Wednesday, November 7, 2018

Giving Up on a Plan

It happens quite often that our requests are placed on hold for days, weeks or forever, and we have to find alternatives for resolving our problems.

While a tech guy in production can learn rapidly where are the limitations of the buying power and the resource costs of his industry, in field of digital services the walls are not visible and are moving constantly due to the changing demands.

Physical goods are always produced for a well-defined market, even if the technology and / or some resources are coming from different regions.
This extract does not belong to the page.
Formula, Functional, Remark, Activation barrier relative to the adsorbed reactant [eV]
the reaction TiCpNCl* → TiCpN* + Cl* on N/Ti-terminated TiN(100), rev-vdW-DF2, this method missed its lab check, 1.19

The digital goods don't have stable markets, since people can use computing capacities and software services offered  by a high number of geographically dispersed suppliers.

The digital businesses are operating with higher risks than the classic businesses, and in such situations correct prioritization is key: paying clients with consistent commands will always get served before customers using economy offers and free resources.

Theoretically one's managerial capabilities are measured by what we've been able to accomplish with the resources we've had ...but with too few resources we can get nowhere, because people need to be served in timely manner.

Whatever membership website putting customers in the situation to spend weeks until finding somebody able to fix a broken database transaction or other problem certainly won't have a bright future.

In this context giving up on our plan to keep using the service, and identifying a different company with after-sales services suitable for us is the right thing to do, even if sometimes it's not easy at all.